I have a function A which I use in 2 separate Kernels.
I am analyzing Kernels with CodeXL Analyzer. Kernel 1 is using 227 VGPRs and I am trying to reduce it somehow.
When I comment out function A in Kernel 2, Kernel 1's VGPRs jump from 227 to 247. How can that possibly be?
I am changing one kernel and the other kernel's counters change. Kernel 2 is just a test and is never run.
I realized the same thing happens when I copy the function code inside kernel directly.
Sounds like if there is only one instance of that function is used, the function is inlined. Otherwise it is not. For some reason, when the function is inlined, extra 20 VGPRs are used.
I agree that doesn't sound right.
The analyzer however performs static analysis only: the assumption is that all kernels will run. Whatever you run kernel2 in your app or not is irrelevant to it.
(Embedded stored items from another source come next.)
Mo 1.502 1.502 3.975
Mo 7.509 1.502 3.975
Mo 4.505 4.505 3.975
Mo 10.513 4.505 3.975
Mo 1.502 7.509 3.975
Mo 7.509 7.509 3.975
Mo 4.505 10.513 3.975
Mo 10.513 10.513 3.975
N 3.004 0 4.085
N 9.011 0 4.085
N 0 3.004 4.085
N 6.007 3.004 4.085
N 3.004 6.007 4.085
N 9.011 6.007 4.085
N 0 9.011 4.085
N 6.007 9.011 4.085
Mo 4.505 1.502 4.196
Mo 10.513 1.502 4.196
Mo 1.502 4.505 4.196
Mo 7.509 4.505 4.196
Mo 4.505 7.509 4.196
Mo 10.513 7.509 4.196
Mo 1.502 10.513 4.196
Mo 7.509 10.513 4.196
Mo 5.952 0.07 5.987
N 1.489 1.501 6.048
N 10.528 4.5 6.048
N 1.508 7.496 6.048
N 4.482 10.503 6.039
N 7.505 1.51 6.08
Mo 2.994 3.029 6.135
Mo 9.036 3.021 6.128
N 4.502 4.514 6.051
Mo 0.037 5.975 6.119
N 7.514 7.514 6.076
N 10.511 10.487 6.069
Mo 0.041 3.02 6.245
Mo 2.985 5.989 6.25
Mo 6.011 6.015 6.16
Mo 9.036 6.001 6.247
Mo 5.933 8.931 6.231
Mo 3.007 9.001 6.16
Mo 9.022 8.997 6.213
Mo 2.952 11.981 6.219
Mo 12.003 12 6.156
Mo 9.064 0.014 6.27
Mo 5.994 3.023 6.277
Mo 0.015 8.978 6.255
Mo 1.514 4.488 7.941
Mo 10.598 7.417 7.938
Mo 1.492 10.502 7.943
Mo 7.305 10.562 7.911
Mo 1.544 1.487 8.015
Mo 4.411 1.46 7.989
Mo 10.577 1.469 8.025
Mo 4.527 4.472 8.048
Mo 10.57 4.538 8.016
Mo 7.516 4.564 8.021
Mo 1.505 7.482 8.017
Mo 4.531 7.499 8.025
Mo 4.404 10.386 8.042
N 5.795 11.96 8.045
Mo 7.758 1.722 8.105
Mo 7.506 7.487 8.082
Mo 10.598 10.52 8.079
N 0.086 0.004 8.311
N 2.952 3.036 8.295
N 9.157 3.125 8.297
N 0.076 5.967 8.343
N 5.992 5.99 8.287
N 2.914 8.949 8.326
N 9.257 8.805 8.364
Co 5.989 2.758 9.17
Co 8.915 11.952 9.154
Co 6.081 9.077 9.385
Co 6.574 0.294 9.655
Co 8.407 9.693 9.675

A slab (Co5Mo64N32, net moment 0.9 μB), relaxed in PBEsol with the first 48 atoms held:
101
Lattice="12.0144 0 0 0 12.0144 0 0 0 24.9" pbc="T T F"
Mo 3.004 0 2
Mo 9.011 0 2
Mo 0 3.004 2
Mo 6.007 3.004 2
Mo 3.004 6.007 2
Mo 9.011 6.007 2
Mo 0 9.011 2
Mo 6.007 9.011 2
N 4.505 1.502 2.11
N 10.513 1.502 2.11
N 1.502 4.505 2.11
N 7.509 4.505 2.11
N 4.505 7.509 2.11
N 10.513 7.509 2.11
N 1.502 10.513 2.11
N 7.509 10.513 2.11
Mo 0 0 2.221
Mo 6.007 0 2.221
Mo 3.004 3.004 2.221
Mo 9.011 3.004 2.221
Mo 0 6.007 2.221
Mo 6.007 6.007 2.221
Mo 3.004 9.011 2.221
Mo 9.011 9.011 2.221
Mo 1.502 1.502 3.975
Mo 7.509 1.502 3.975
Mo 4.505 4.505 3.975
Mo 10.513 4.505 3.975
Mo 1.502 7.509 3.975
Mo 7.509 7.509 3.975
Mo 4.505 10.513 3.975
Mo 10.513 10.513 3.975
N 3.004 0 4.085
N 9.011 0 4.085
N 0 3.004 4.085
N 6.007 3.004 4.085
N 3.004 6.007 4.085
N 9.011 6.007 4.085
N 0 9.011 4.085
N 6.007 9.011 4.085
Mo 4.505 1.502 4.196
Mo 10.513 1.502 4.196
Mo 1.502 4.505 4.196
Mo 7.509 4.505 4.196
Mo 4.505 7.509 4.196
Mo 10.513 7.509 4.196
Mo 1.502 10.513 4.196
Mo 7.509 10.513 4.196
Mo 9.013 3.005 5.97
N 4.492 4.514 6.05
N 1.503 7.511 6.045
N 4.504 10.511 6.043
N 10.521 10.5 6.049
N 1.511 1.489 6.051
N 7.497 1.49 6.051
Mo 3.005 2.997 6.145
N 10.511 4.504 6.077
Mo 0.009 6.017 6.134
Mo 5.97 6.046 6.116
N 7.497 7.517 6.05
Mo 3.006 9.012 6.13
Mo 9.004 9.012 6.143
Mo 0.039 11.978 6.117
Mo 6.016 0.008 6.167
Mo 0.051 3.029 6.246
Mo 5.944 2.968 6.228
Mo 3.014 6.038 6.245
Mo 9.036 6.058 6.248
Mo 0.031 9.021 6.245
Mo 5.974 9.002 6.248
Mo 2.996 11.982 6.248
Mo 8.976 11.952 6.229
N 8.919 2.909 7.938
Mo 4.491 7.511 7.941
Mo 1.505 10.497 7.941
Mo 1.475 1.524 8.046
Mo 4.502 1.516 8.023
Mo 1.53 4.473 8.017
Mo 4.536 4.47 8.04
Mo 1.53 7.537 8.013
Mo 7.53 7.484 8.044
Mo 10.483 7.538 8.015
Mo 4.482 10.489 8.012
Mo 7.525 10.511 8.022
Mo 10.482 10.54 8.039
Mo 7.403 1.399 8.09
Mo 10.517 1.429 8.076
Mo 7.435 4.51 8.076
Mo 10.702 4.688 8.108
N 5.933 6.074 8.246
N 0.068 11.939 8.247
N 3.007 2.995 8.271
N 0.104 6.111 8.298
N 3.007 9.013 8.322
N 9.003 9.014 8.269
N 5.914 11.92 8.314
Co 11.782 2.988 9.293
Co 9.001 5.78 9.283
Co 9.012 0.195 9.367
Co 6.205 3.008 9.371
Co 9.277 3.281 9.645

A slab (Co5Mo64N32, net moment 6.5 μB), relaxed in PBEsol with the first 48 atoms held:
101
Lattice="12.0144 0 0 0 12.0144 0 0 0 24.9" pbc="T T F"
Mo 3.004 0 2
Mo 9.011 0 2
Mo 0 3.004 2
Mo 6.007 3.004 2
Mo 3.004 6.007 2
Mo 9.011 6.007 2
Mo 0 9.011 2
Mo 6.007 9.011 2
N 4.505 1.502 2.11
N 10.513 1.502 2.11
N 1.502 4.505 2.11
N 7.509 4.505 2.11
N 4.505 7.509 2.11
N 10.513 7.509 2.11
N 1.502 10.513 2.11
N 7.509 10.513 2.11
Mo 0 0 2.221
Mo 6.007 0 2.221
Mo 3.004 3.004 2.221
Mo 9.011 3.004 2.221
Mo 0 6.007 2.221
Mo 6.007 6.007 2.221
Mo 3.004 9.011 2.221
Mo 9.011 9.011 2.221
Mo 1.502 1.502 3.975
Mo 7.509 1.502 3.975
Mo 4.505 4.505 3.975
Mo 10.513 4.505 3.975
Mo 1.502 7.509 3.975
Mo 7.509 7.509 3.975
Mo 4.505 10.513 3.975
Mo 10.513 10.513 3.975
N 3.004 0 4.085
N 9.011 0 4.085
N 0 3.004 4.085
N 6.007 3.004 4.085
N 3.004 6.007 4.085
N 9.011 6.007 4.085
N 0 9.011 4.085
N 6.007 9.011 4.085
Mo 4.505 1.502 4.196
Mo 10.513 1.502 4.196
Mo 1.502 4.505 4.196
Mo 7.509 4.505 4.196
Mo 4.505 7.509 4.196
Mo 10.513 7.509 4.196
Mo 1.502 10.513 4.196
Mo 7.509 10.513 4.196
Mo 6.057 11.965 5.973
N 1.503 1.511 6.081
N 7.52 1.501 6.063
N 4.497 4.505 6.081
N 10.498 4.517 6.055
Mo 11.962 6.06 6.137
N 1.49 7.523 6.055
N 7.511 7.501 6.051
Mo 9.021 9.001 6.138
N 4.507 10.502 6.063
N 10.521 10.511 6.051
Mo 0.015 0.007 6.169
Mo 2.974 3.034 6.152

In my experience I've seen func calls being inlined more than once; it likely depends on the driver. I couldn't figure out what was really going on and I would appreciate some guidelines about that.
The AMD compiler is very lazy with evaluations. It will save temporaries at most occasions, even when they're just an x/2. I speculate the compiler was NOT doing that for func calls but it does for inlines as their saved temporaries get to the "main" private pool.